__EXERCISE GOAL__.
Return exactly the lines of the records below, starting at the line that contains "r2SCAN predicts that Zn5Se3Te2" and ending at the line that contains "Ti2Rh6B [Fm-3m], neutral", with both of those lines kept.

Top of DATA PROVIDED

Calculated properties

Ta3Mo4Cr (P4/mmm, no. 123) was studied in r2SCAN meta-GGA, where its color coordinate L* equals 82, its a* equals 0.00, its CIE 1976 b* coordinate equals 4 and its chroma (C*ab) equals 4.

First-principles data

PET-OMat-S (machine-learned potential) predicts that NbSi4GeC4 (space group Cm) has a formation energy of 0.1 eV per atom.
r2SCAN predicts that Ti4As5 (space group I4/m) has a formation energy of -0.9 eV per atom.
r2SCAN gives Al4SrBaS4Se4 (space group C222) a formation energy of -1.6 eV per atom.
PBEsol predicts that BaCa2SiO5 (space group P-42m) has a formation energy of -2.9 eV per atom.
optB86b-vdW gives Sc2SbP (space group P63/mmc) a formation energy of -1.3 eV per atom.
HSE06 gives Ga3AlMg2O8 (space group Cm) a formation energy of -2.3 eV per atom.
r2SCAN predicts that Pb2KRbSb2 (space group P4mm) has a formation energy of -0.4 eV per atom.
r2SCAN gives Zn3CdSSe3 (space group Cm) a formation energy of -0.8 eV per atom.
r2SCAN gives Zn2BaSiGe (space group Imm2) a formation energy of -0.3 eV per atom.
PET-OMAD-S (machine-learned potential) gives Sc2Zn3Al (space group Cm) a formation energy of -0.4 eV per atom.
LDA predicts that Al2CoY (space group Cmcm) has a formation energy of -0.6 eV per atom.
vdW-DF2 predicts that IrSi2 (space group Cmce) has a formation energy of -0.2 eV per atom.
In the lab, TiS2 (hexagonal, P-3m1) shows a formation enthalpy of -407.1 kJ/mol, or -1.406 eV/atom (298 K). r2SCAN gives spinel TiS2 a formation energy of -1.5 eV per atom.
rSCAN predicts that WP (space group P6_3/mmc) (starting from the NiAs-type structure) (remark: doubtful: it includes the strain energy of another functional's geometry) has a formation energy of -0.4 eV per atom.
r2SCAN predicts that Co2RuV (space group P4/mmm) has a formation energy of 0.0 eV per atom.
SCAN+rVV10 predicts that CdSnGeZnO4 (space group Pm) has a formation energy of -1.3 eV per atom.
LDA predicts that CoCuAl2 (space group Imm2) has a formation energy of -0.4 eV per atom.
r²SCAN+rVV10 predicts that AlCa2Sr (space group P4/mmm) has a formation energy of -0.1 eV per atom.
SevenNet-l3i5 (machine-learned potential) predicts that MgLiNaCl4 (space group P2/m) has a formation energy of -1.9 eV per atom.
PET-OMAD-S (machine-learned potential) gives Al2Ga2As3Sb (space group C2) a formation energy of -0.3 eV per atom.
HSE06+D3(BJ) predicts that ZrSn3S6Te2 (space group P3m1) has a formation energy of -0.7 eV per atom.
PBEsol gives SnMg4C2Sb (space group P-6m2) a formation energy of 0.3 eV per atom.
PET-OMat-S (machine-learned potential) gives Nb2Si (space group P6_3/mmc) a formation energy of -0.3 eV per atom.
r²SCAN+D3(BJ) predicts that LuHOSe (space group P2_1/m) (remark: doubtful: it includes the strain energy of another functional's geometry) has a formation energy of -2.1 eV per atom.
WC gives GaSc6N7 (space group Immm) (remark: doubtful: it includes the strain energy of another functional's geometry) a formation energy of -2.0 eV per atom.
MACE-MPA-0 (machine-learned potential) predicts that Nb3N2 (space group R-3c) has a formation energy of -1.0 eV per atom.
vdW-DF2 gives Sr2SI2 (space group P-3m1) a formation energy of -2.2 eV per atom.
rMS-RPBEl gives ordered Sn0.125Si0.375Ge0.5 (space group P3m1) (remark: doubtful: it includes the strain energy of another functional's geometry) a formation energy of 0.1 eV per atom.
r2SCAN gives AlIn3As2P2 (space group Cmm2) a formation energy of -0.4 eV per atom.
SevenNet-0 (machine-learned potential) predicts that HgCaSrF6 (space group Imm2) has a formation energy of -3.1 eV per atom.
r2SCAN predicts that Cu2PtLiTi8 (space group C2/m) has a formation energy of -0.2 eV per atom.
r2SCAN predicts that Zn5Se3Te2 (space group C2/m) has a formation energy of -0.4 eV per atom.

Computed values

Ta2CN [Cmc21], (110) surface, 4.1 Å film by rev-vdW-DF2 → workfunction 3.3 eV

DFT results

Ti8Si(100) surface [I4/mmm], t_film = 12.9 Å | N12 (remark: doubtful: it includes the strain energy of another functional's geometry) | surface energy per unit area: 2.24 J m⁻²
molybdenum dinitride(11-20) surface [P-6m2], t_film = 11.5 Å | PBEsol | vacuum work function: 3.39 eV
TiNb2Ga4 [I4/mmm], W replacing Ti, 1/4 substitution | r²SCAN | lattice parameter along the a axis: 6.478 Å | unit-cell parameter c: 5.513 Å | ⟨dNN⟩ (dopant site, 4-fold coordination): 2.709 Å | ΔV_atom/V_atom: -0.648 %
MgBeSi2P4 [I-4], In replacing Si (site 1 of 2), 1/10 substitution | HSE06 | theoretical electronic gap between occupied and empty levels: 0.000 eV | cell spin magnetic moment: 0.999 μ_B | maximum atom-resolved spin moment: 0.070 μ_B
La5GeSe4 [I4/m], neutral vacant La site (next to 1 Ge and 5 Se), 30 atoms per supercell, pure elements as reference | HSE06 (remark: doubtful: it includes the strain energy of another functional's geometry) | ΔEf: 2.74 eV
Ti2Rh6B [Fm-3m], neutral Ti vacancy, 36-atom cell | r²SCAN | average nearest-neighbor outward relaxation at the defect site: 0.022 Å | largest displacement of a host atom: 0.070 Å
stannite Cu2HgSnSe4 | B3PW91 | theoretical VBM–CBM gap: 0.56 eV [measured: band gap 0.17 eV (tetragonal)]
Hf3Si2 [P4/mbm], Sn replacing Si, 1/12 substitution | PBEsol | density of states within about 0.4 eV of the Fermi energy: 0.653 states/eV per atom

formula, space group, case, functional, remark, result, measured
TaWC, "P3m1, #156", -, PET-MAD-S 1.6 (machine-learned potential), -, formation energy from the elements -0.39 eV per atom, -
hcp Sn, "P63/mmc, #194", -, PBEsol+SOC, -, D(E) averaged from about 0.2 eV below to about 0.2 eV above E_F 0.525 states/eV per atom; avg. Fermi velocity v_F 11.99 10⁵ m/s, -
CdTe, -, (001) in-plane biaxial strain of +1%, GGA-PBEsol, without LO-TO splitting, ω_max(Γ) 141 cm⁻¹, unstrained CdTe (F-43m): highest zone-centre phonon = 141 cm⁻¹ (Raman scattering)
ordered In0.5Al0.5P, "P3m1, #156", (0001) in-plane biaxial strain of -1.6%, GGA-PBEsol, -, strain along the (0001) plane normal 0.875 %, -
Ti2RuCu, "P4/mmm, #123", -, PET-OMAD-S (machine-learned potential), -, mean atomic volume 14.1 Å3/atom, -
SnGeSe4, I-4, -, GGA-PBEsol, -, C33 32.70 GPa; C44 17.09 GPa; isotropic Poisson ratio (VRH) 0.254; polycrystalline longitudinal elastic wave velocity v_l 2.382 km/s; polycrystalline transverse sound velocity 1.368 km/s; θ_D^el 148.0 K, -
α-Zr2N2S, -, (0001) in-plane biaxial strain of -1%, GGA-PBE, -, calculated E_g^dir 1.678 eV, -
ordered Ga0.5Al0.5N, "P4/mmm, #123", -, LDA, -, mean atomic volume 8.7 Å3/atom, -
B1 SrS, -, [001] axis strained uniaxially by -1%, GW (G₀W₀@PBE), -, calculated E_g^dir 4.364 eV, "unstrained SrS (NaCl type, Fm-3m): smallest direct gap = 4.83 eV (single crystal, 2 K, direct gap at X point)"
Ru2RhPt, P4mm, -, PET-MAD-S 1.6 (machine-learned potential), -, formation energy from the elements 0.01 eV per atom, -
ZnSiN2, R3m, -, PBE+D3(BJ), -, C13 90.76 GPa; C33 366.1 GPa; C44 73.95 GPa; isotropic Poisson ratio (VRH) 0.282; polycrystalline longitudinal elastic wave velocity v_l 7.910 km/s; polycrystalline transverse sound velocity 4.360 km/s, -
CuWMoAl, F-43m, -, SevenNet-l3i5 (machine-learned potential), without LO-TO splitting, ω_max(Γ) 257 cm⁻¹, -
Na, "Im-3m, #229", (110) in-plane biaxial strain of +0.5%, EAM (force field), -, mean atomic volume 39.8 Å3/atom, "unstrained Na (Im-3m): volume = 39.49 Å³/atom (293 K, diffraction)"
ordered AlP0.75As0.25, "P-4m2, #115", -, r²SCAN, -, harmonic mean of the directional hole effective masses 0.364 m_e, -
4H-ZnS, P63mc, started as P63mc, HSEsol, -, calculated E_g^dir 3.374 eV, band gap = 3.85 eV (4H)
hexagonal WC, P-6m2, +1.5% biaxial strain in the (10-10) plane, r²SCAN, -, calculated bandgap energy 0.00 eV, "unstrained WC (P-6m2): band gap = 0 eV (a metal, no gap)"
LAK ΔSCF on r²SCAN geometries run on amorphous indium gallium zinc oxide with an atomic ratio of In:Ga:Zn = 3:1:1, O atom (of a hydroxyl; neighbours Zn at 2.01 Å (which has 4 O), In at 2.13 Å (6 O), In at 2.63 Å (5 O); H at 0.973 Å; 0.97 Å from the defect) at interstitial H (charge -1; as a hydroxyl; nearest metals In at 2.5 Å, Zn at 2.7 Å, In at 2.7 Å, In at 2.8 Å and In at 3.1 Å) (remark: a learned potential made the glass; it may ionize in a larger cell; metals trap two of the electrons, and in HSE06 such forms are almost never as stable as charge +1; includes a lasting rearrangement of the glass; without the cell's charged background, about 0.2 eV higher per unit of positive charge) finished: ΔE_B(O 1s) with respect to the pristine-film O average = 0.88 eV
r²SCAN ΔSCF on HSE06 geometries run on SiO₂ on (111) silicon, O atom (bonded to 2 Si at 1.63 to 1.67 Å with an angle of 138°; 3.7 Å from the defect's centre; 0.8 Å into the amorphous SiO2 from the interface) at a Si dangling bond (backed by three Si, a centre of the Pb family) (charge -1; 0.4 Å into the Si from the interface) in a stack (remark: atoms' shifts narrowly missed their lab check; one small model of the interface) finished: ΔE_B(O 1s) referenced to the average line position inside the a-SiO₂ layer without the defect = -1.50 eV
HSE06 ΔSCF on r²SCAN geometries run on amorphous In-Ga-Zn oxide (In:Ga:Zn = 1:3:6), O atom (neighbours Zn at 1.91 Å (which has 3 O), Zn at 1.96 Å (5 O), In at 2.08 Å (4 O); 2.77 Å from the defect) at an O vacancy (charge 0; the missing O was bonded to 1 In, 1 Ga and 2 Zn; nearest metals Ga at 1.7 Å, Zn at 1.7 Å, Zn at 1.9 Å, In at 2.8 Å and Ga at 3.5 Å) (remark: not checked against measurements; a learned potential made the glass) finished: ΔE_B(O 1s) with respect to the pristine-film O average = -0.76 eV
PBEsol ΔSCF on HSE06 geometries run on SiO₂ on the (0001) and (000-1) surfaces of 4H-SiC, O atom (bonded to 2 Si at 1.58 to 1.75 Å with an angle of 155°; 2.3 Å from the defect's centre; 1.6 Å into the amorphous SiO2 from the interface at the C face (000-1) of 4H-SiC) at interstitial H (charge -1; 1.7 Å into the amorphous SiO2 from the interface at the C face (000-1) of 4H-SiC) in a stack (remark: atoms' shifts narrowly missed their lab check; one small model of the interface; atoms move off their sites) finished: O 1s core-level shift (CLS) referenced to the same atom in the defect-free cell = -1.67 eV, initial-state term of ΔE_B(O 1s) relative to the same atom in the defect-free model = -1.51 eV, final-state contribution to the O 1s core-level shift relative to the same atom without the defect = -0.16 eV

Calculated properties

[DFT-r2SCAN] CuCoOS in P2_1/m: electron occupation of the 3p subshell per sulfur atom = 4.9, occupied S 3p band centre relative to E_F = -3.83 eV
[DFT-r2SCAN] Li2CdSn in F-43m: electron occupation of the 4d subshell per cadmium atom = 10, occupied Cd 4d band centre relative to E_F = -10.10 eV, electron occupation of the 5s subshell per tin atom = 1.6, occupied Sn 5s band centre relative to E_F = -8.21 eV, electron occupation of the 5p subshell per tin atom = 4.2, occupied Sn 5p band centre relative to E_F = -3.09 eV
[DFT-r2SCAN] Hf2AgIn in P4/mmm: electron occupation of the 5p subshell per indium atom = 2.3, occupied In 5p band centre relative to E_F = -3.25 eV
[r2SCAN+rVV10] C26H20Eu2N4O18 in P-1: electron occupation of the 2p subshell per nitrogen atom = 2.6, nitrogen 2p band centre (filled states only, valence band top at zero) = -7.04 eV, electron occupation of the 1s subshell per hydrogen atom = 0.6, hydrogen 1s band centre (filled states only, valence band top at zero) = -6.10 eV, electron occupation of the 5d subshell per europium atom = 1.1, europium 5d band centre (filled states only, valence band top at zero) = -4.07 eV
[r2SCAN+rVV10] AgV4Te8 in F-43m: electron occupation of the 4d subshell per silver atom = 9.8, occupied Ag 4d band centre relative to E_F = -4.52 eV, electron occupation of the 3d subshell per vanadium atom = 3.8, occupied V 3d band centre relative to E_F = -1.65 eV, electron occupation of the 5s subshell per tellurium atom = 1.8, occupied Te 5s band centre relative to E_F = -11.15 eV
[DFT-r2SCAN] K3PaGe2O8 in P-3m1: electron occupation of the 4s subshell per germanium atom = 0.6, germanium 4s band centre (filled states only, valence band top at zero) = -7.49 eV, electron occupation of the 4p subshell per germanium atom = 1.0, germanium 4p band centre (filled states only, valence band top at zero) = -3.84 eV, electron occupation of the 2p subshell per oxygen atom = 4.9, oxygen 2p band centre (filled states only, valence band top at zero) = -2.43 eV
[DFT-r2SCAN] SrMnS2 in Cmcm: electron occupation of the 3d subshell per manganese atom = 5.4, manganese 3d band centre (filled states only, valence band top at zero) = -2.17 eV, electron occupation of the 3p subshell per sulfur atom = 5.3, sulfur 3p band centre (filled states only, valence band top at zero) = -2.37 eV
[r2SCAN+rVV10] CsCaVS4 in P2_1/m: electron occupation of the 5p subshell per cesium atom = 6.0, cesium 5p band centre (filled states only, valence band top at zero) = -7.37 eV, electron occupation of the 3d subshell per vanadium atom = 3.7, vanadium 3d band centre (filled states only, valence band top at zero) = -2.33 eV, electron occupation of the 3p subshell per sulfur atom = 4.8, sulfur 3p band centre (filled states only, valence band top at zero) = -1.80 eV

We ran r2SCAN on the (110) face of Ru3Ti2Zr (P4/mmm) (d_slab = 4.4 Å) and found that its theoretical band gap is 0.00 eV.
When V_In^{×} (site 1 of 2) in Ga3In2P4Sb (P1) (30 atoms/cell) is calculated with r²SCAN+rVV10, the theoretical energy gap between occupied and unoccupied states is 0.000 eV.
We ran PET-OMAD-S+D3(BJ) (machine-learned potential) on a freestanding sheet of Sn3TiS8 (P2/m) (2 monolayers) and found that its cleavage energy is 0.58 J m⁻².
We ran PBEsol on InNiLi2 (F-43m) and found that its D(E) averaged from about 0.4 eV below to about 0.4 eV above EF is 0.454 states/eV per atom.
We ran HSE06 on CsScCdCl6 (P312) and found that its E_form is -1.97 eV/atom.
We ran HISS on a freestanding sheet of AuSb2S2 (P21/m) (thickness 1 layer) (remark: doubtful: the k-mesh, or the interpolation on it, may be too coarse) and found that its D(E) averaged from about 0.2 eV below to about 0.2 eV above EF is 0.128 states/eV per atom.
We ran HISS+SOC on the (010) face of Ga3In2P2Sb3 (Cm) (d_slab = 8.5 Å) and found that its ionization potential is 5.42 eV.
We ran r2SCAN on Ga_Mg (site 2 of 2) in β-magnesium molybdate (C2/m) (with 12.5% gallium) and found that its a is 10.21 Å, its lattice parameter b is 9.223 Å, its cell length c is 7.069 Å, its average distance from the dopant site to its 6 nearest neighbors is 1.994 Å and its change in cell volume per atom is -1.228 %.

First-principles data

Within DFT (r2SCAN), the zincblende zinc(II) selenide(110) surface (6.0 Å slab) is found to have a nearest-neighbor distance averaged over all atoms of 2.402 Å, an extent of the slab's atomic coordinates along the surface normal of 4.293 Å and a separation of the closest pair of atoms of 2.382 Å.

Within DFT-PBE, trigonal ordered HfTa0.5Nb0.5N2 in P3m1, No. 156 is found to have a length of lattice vector a of 3.061 Å and a unit-cell edge length c of 11.03 Å.

Within PW91, LiAgBa2F6 in Fm-3m is found to have an electron effective mass m* of 0.51 m0.

Within DFT-PBE, the trigonal ordered Mg0.5Cd0.5S(11-20) surface in P3m1, No. 156 (4.1 Å slab) is found to have an ionization potential of 6.44 eV.

orthorhombic ordered Hf0.2Ti0.8N in Immm, No. 71 was studied in DFT-PBEsol, where its electronic density of states near the Fermi level (within about 0.4 eV) equals 0.401 states/eV per atom.

Within revPBE, orthorhombic MnCs2H3F3 in Fmm2, No. 42 (remark: doubtful: it includes the strain energy of another functional's geometry) is found to have a ΔH_mix relative to Cs2MnF6 (Fm-3m) and Cs2MnH6 (Fm-3m) of -19.38 meV per atom.

A two-dimensional crystal of ZnSiCl6 was studied in DFT-PBEsol, where its EA equals 3.63 eV.

Within DFT-PBE, the (100) surface of HfTiGeSi3 in C2 (4.3 Å film) is found to have an electronic density of states near the Fermi level (within about 0.2 eV) of 0.585 states/eV per atom.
DFT-r2SCAN run on Ca₄NiCu [C2/c, No. 15] finished: nickel 3d occupation number per atom = 9.2, normalized first moment of the occupied Ni 3d projected density of states about EF = -1.53 eV, copper 3d occupation number per atom = 9.9, normalized first moment of the occupied Cu 3d projected density of states about EF = -2.91 eV
r2SCAN+rVV10 run on K₂Pd₃ThS₆ [Fmmm, No. 69] finished: centre of gravity of the occupied Th 5f states with respect to the top of the valence band = -1.53 eV, sulfur 3p occupation number per atom = 4.6, centre of gravity of the occupied S 3p states with respect to the top of the valence band = -2.48 eV
DFT-r2SCAN run on Hf₂Rh₉Sn [P4/mmm, No. 123] finished: imaginary part of the interband dielectric function at 0.5 eV = 81, imaginary part of the interband dielectric function at 0.75 eV = 57, imaginary part of the interband dielectric function at 1 eV = 59, imaginary part of the interband dielectric function at 1.25 eV = 49, imaginary part of the interband dielectric function at 1.5 eV = 42, imaginary part of the interband dielectric function at 2 eV = 20
r2SCAN+U run on CsLi₂CeBr₆ [R3̄, No. 148] finished: bromine electric field gradient (EFG) asymmetry parameter = 0.40, magnitude of the Br quadrupole coupling constant = 23.6 MHz, highest ν_NQR(Br) = 12.1 MHz
DFT-r2SCAN run on InAsO₄ [I4₁/a, No. 88] finished: E_f = -1.58 eV atom⁻¹; vs observed: InAsO4 (phase not stated): formation enthalpy -233.8 kcal/mol (298 K)
DFT-r2SCAN run on Na₂ZnSi₃O₈ [P2₁, No. 4] finished: elastic constant C11 = 100 GPa, elastic constant C12 = 38.0 GPa, elastic constant C13 = 39.1 GPa, elastic constant C22 = 104 GPa, elastic constant C23 = 13.2 GPa, elastic constant C33 = 87.4 GPa
DFT-r2SCAN run on LaRe₄GeSi [Amm2, No. 38] finished: free-carrier plasma energy without interband screening = 3.06 eV, minimum unscreened plasma energy over polarizations = 1.75 eV, lowest-energy plasmon = 16.55 eV, solar absorptance αs (opaque) = 53 %, T_lum (film thickness 10 nm) = 28 %, spectral width of the hyperbolic regime = 0.00 eV
DFT-r2SCAN run on Ca₂IrCu₃Sn₄ [P4̄m2, No. 115] finished: DOS at the Fermi level = 0.45 per eV per atom
DFT-r2SCAN run on NbMo [Cmmm] finished: small-sphere absorption in water over the 400–700 nm range = 11 μm²/μm³, small-sphere absorption in water over the 700–1350 nm range = 3.6 μm²/μm³
r2SCAN+rVV10 shifted to the HSE06 gap run on CuScSb₂S₅ [Cmc2₁, No. 36] finished: long-wavelength limit of the optical refractive index n∞ = 3.01, optical permittivity ε_opt = 9.04, RI at 589 nm = 3.44, optical anisotropy Δn in the long-wavelength limit = 0.201, 589 nm birefringence = 0.270, lowest photon energy with direct absorption coefficient α_dir ≥ 1 μm⁻¹ = 1.85 eV
DFT-r2SCAN run on Au₇Sb [C2/m, No. 12] finished: free-carrier plasma energy without interband screening = 6.01 eV, minimum unscreened plasma energy over polarizations = 5.80 eV, plasmonic figure of merit −ε′/ε″ at 633 nm = 0.89, solar absorptance αs (opaque) = 28 %, T_lum (film thickness 10 nm) = 27 %, spectral width of the hyperbolic regime = 0.00 eV
DFT-r2SCAN run on SrPd₂Sb₂ [P4/nmm, No. 129] finished: spectral width of the hyperbolic regime = 0.00 eV, interband ε2 averaged over 800–2500 nm = 35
SrIr$_{2}$P$_{2}$ (10$\bar{1}$0) surface (P3$_{2}$21), P-terminated, with IrP beneath, from the bulk band edges; DFT (r2SCAN); ionization potential (IP): 4.57 eV
NZP-type RbZr$_{2}$(PO$_{4}$)$_{3}$, O interstitial; hybrid DFT (HSE06); (0/+1) donor level above the valence band: 1.17 eV; (0/+1) donor level below the conduction band: 5.16 eV; (-1/0) acceptor level above the valence band: 3.02 eV; (-1/0) acceptor level below the conduction band: 3.30 eV; (-2/-1) double acceptor level above the valence band: 3.80 eV; (-2/-1) double acceptor level below the conduction band: 2.53 eV
BaCuGa$_{2}$ (Cmcm); DFT (r2SCAN); volume: 22.8 Å³/atom
C6H12Cl2GeSe2 (Cmc21), (010) surface, ending in H over GeCSe2, from the bulk band edges; hybrid DFT (HSE06); ionization potential (IP): 4.91 eV
ErPO4 (I41/amd), interstitial O; r²SCAN with HSE06 band edges (remark: 4f levels left out); (0/+1) donor level above the valence band: 1.07 eV; (0/+1) donor level below the conduction band: 7.01 eV; (-1/0) acceptor level above the valence band: 3.73 eV; (-1/0) acceptor level below the conduction band: 4.35 eV; (-2/-1) double acceptor level above the valence band: 4.41 eV; (-2/-1) double acceptor level below the conduction band: 3.68 eV
LaNi$_{2}$Si$_{2}$ (I4/mmm); DFT (r2SCAN); closest Ni–Si contact distance: 2.33 Å; closest La–Ni contact distance: 3.17 Å
CaMgP$_{2}$O$_{7}$ (P$\bar{1}$), vacancy on the O sublattice, site multiplicity 2, Wyckoff letter i, coordinates 0.37, 0.1, 0.66; hybrid DFT (HSE06) (remark: further charges may be stable); (0/+2) transition level above the valence band: 2.87 eV; (0/+2) transition level below the conduction band: 4.35 eV
Sr$_{2}$ZnO$_{3}$ (Pnma), vanadium at the Zn position, defect formation energy minimized over growth conditions; r²SCAN with HSE06 band edges; formation energy at the VBM for charge state +3: -5.27 eV; formation energy at the VBM for charge state +2: -3.50 eV; formation energy at the VBM for charge state +1: -0.87 eV; formation energy at the VBM for charge state 0: 3.16 eV
NbRhGe (F$\bar{4}$3m), C at the Ge position, defect formation energy minimized over growth conditions; r²SCAN with HSE06 band edges (remark: further charges may be stable); formation energy at the VBM for charge state 0: 4.51 eV
Sc$_{4}$Mg$_{3}$Hf (100) surface (P4/mmm), terminated by half a layer of Sc, with Mg$_{3}$Hf beneath; DFT (r2SCAN); surface energy γ: 1.42 J/m2
fibrous red P (P-1), (001) surface, ending in P over 3 P, from the bulk band edges; r²SCAN+rVV10; ionization potential (IP): 5.77 eV
Ag2ZnSnS4 (I-4), Zn on Ag's site, site 2a at 0 0 0, in the growth that favours it most; r²SCAN with HSE06 band edges; formation energy at the VBM for charge state +1: -0.47 eV; formation energy at the VBM for charge state 0: 1.14 eV; formation energy at the VBM for charge state -1: 3.24 eV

Computed values

We ran r2SCAN on the 10 O atoms (those within 4 Å of the defect) at an O vacancy (charge +2; the missing O was bonded to 1 In, 1 Ga and 1 Zn; nearest metals In at 2.3 Å, Zn at 2.4 Å, Ga at 2.8 Å, In at 3.1 Å and Ga at 3.4 Å) in amorphous InGaZnO4 of low density (5.24 g/cm³) (remark: not checked against measurements; a learned potential made the glass; without the cell's charged background, about 0.2 eV higher per unit of positive charge) and found that its average defect-induced change in the initial-state O 1s binding energy of the same atoms is 0.46 eV.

Bottom of DATA PROVIDED

__EXERCISE ANSWER__.
r2SCAN predicts that Zn5Se3Te2 (space group C2/m) has a formation energy of -0.4 eV per atom.

Computed values

Ta2CN [Cmc21], (110) surface, 4.1 Å film by rev-vdW-DF2 → workfunction 3.3 eV

DFT results

Ti8Si(100) surface [I4/mmm], t_film = 12.9 Å | N12 (remark: doubtful: it includes the strain energy of another functional's geometry) | surface energy per unit area: 2.24 J m⁻²
molybdenum dinitride(11-20) surface [P-6m2], t_film = 11.5 Å | PBEsol | vacuum work function: 3.39 eV
TiNb2Ga4 [I4/mmm], W replacing Ti, 1/4 substitution | r²SCAN | lattice parameter along the a axis: 6.478 Å | unit-cell parameter c: 5.513 Å | ⟨dNN⟩ (dopant site, 4-fold coordination): 2.709 Å | ΔV_atom/V_atom: -0.648 %
MgBeSi2P4 [I-4], In replacing Si (site 1 of 2), 1/10 substitution | HSE06 | theoretical electronic gap between occupied and empty levels: 0.000 eV | cell spin magnetic moment: 0.999 μ_B | maximum atom-resolved spin moment: 0.070 μ_B
La5GeSe4 [I4/m], neutral vacant La site (next to 1 Ge and 5 Se), 30 atoms per supercell, pure elements as reference | HSE06 (remark: doubtful: it includes the strain energy of another functional's geometry) | ΔEf: 2.74 eV
Ti2Rh6B [Fm-3m], neutral Ti vacancy, 36-atom cell | r²SCAN | average nearest-neighbor outward relaxation at the defect site: 0.022 Å | largest displacement of a host atom: 0.070 Å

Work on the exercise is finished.